■ Instructions to follow ■
Where the word "gives" occurs in a line of the listing below, copy that line.

■ Given records ■
CaCr2F8 (I422)

The starting structure is that of CaCu2F8 (I422), with Cu replaced by Cr.

Method
VASP relaxed the atoms and the lattice in PBE+U, with PBE PAW potentials (F, Ca_pv, Cr_pv), a 520 eV cutoff, Gaussian smearing of 0.05 eV, U = 3.7 eV on Cr d and 6×6×6 k-points along the computed cell's own vectors. r2SCAN was run once at that geometry, with no U, from the same starting spins. Its potential for Cr has the 3p shell in the core. The spins are collinear and spin–orbit coupling is left out, so no moment has an orbital part. An atom's moment is the part within a sphere round it, so the atoms' moments needn't add up to the cell's. In a test, such moments on V to Ni lay typically 0.2 to 0.4 μB from measured ordered moments. In a test, a search of spin orders like the one below ended with antiparallel spins for three in four known antiferromagnets, and with parallel ones for seven in eight ferromagnets.

Computing times, on virtual CPUs of a shared server
Method | k-points | Work | Runs | Total CPU time
PBE+U (VASP) | 6×6×6 | 1 cell of 11 atoms, relaxed | 5 | 77 min
r2SCAN (VASP) | 6×6×6 | 1 cell of 11 atoms, fixed geometry | 1 | 32 min
A total includes any relaxation, mostly from another method's geometry, and further runs for band edges, spin states, other properties or references, whose cells and meshes can differ.

A machine-learned potential finds that the relaxed structure, once disturbed, distorts and gains about 170 meV per atom or more. The PBE+U formation energy is against the pure elements, each relaxed by the same method but with no U on Cr. It includes the fitted corrections of Wang et al. (2021) that the Materials Project uses: −0.462 eV for each F and −1.999 eV for each Cr. In a test on known compounds, such values lay typically 0.05 eV per atom from measured enthalpies, and over 0.18 in one case of ten. It doesn't show whether the crystal is stable against other compounds.

Results
Property | Method and value
Net spin moment of the 11-atom cell | PBE+U gives 6.00 μB, r2SCAN gives 6.00 μB
Formation energy | PBE+U gives −3.153 eV/atom
Volume | PBE+U gives 13.04 Å³ per atom

In PBE+U the state given has parallel spins, and a gap at the computed k-points. Its spins started with sizes of 4 μB on Cr. The crystal was first relaxed from a start with parallel spins, and two other patterns of signs were then tried at that geometry. The first state is the one given. The nearest other had antiparallel spins that cancel, and lay within 1 meV per atom of Cr of it, above or below. So small a difference leaves the true order open. The relaxation kept the symmetry of the atoms and their starting spins. Any distortions of under 0.02 Å were then averaged out.

Structure
The crystal is tetragonal, I422 (No. 97), with a = 5.130 Å, c = 10.898 Å. These and the sites are of the conventional cell, and the computed one has 11 atoms.

Element | Site | Position | Spin moment in PBE+U (μB) | Spin moment in r2SCAN (μB)
F | 16k | 0.2887, 0.2029, 0.1389 | −0.01 | 0.00
Ca | 2a | 0, 0, 0 | 0.01 | 0.01
Cr | 4d | 0, 1/2, 1/4 | 2.96 | 2.91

■ Result ■
Net spin moment of the 11-atom cell | PBE+U gives 6.00 μB, r2SCAN gives 6.00 μB
Formation energy | PBE+U gives −3.153 eV/atom
Volume | PBE+U gives 13.04 Å³ per atom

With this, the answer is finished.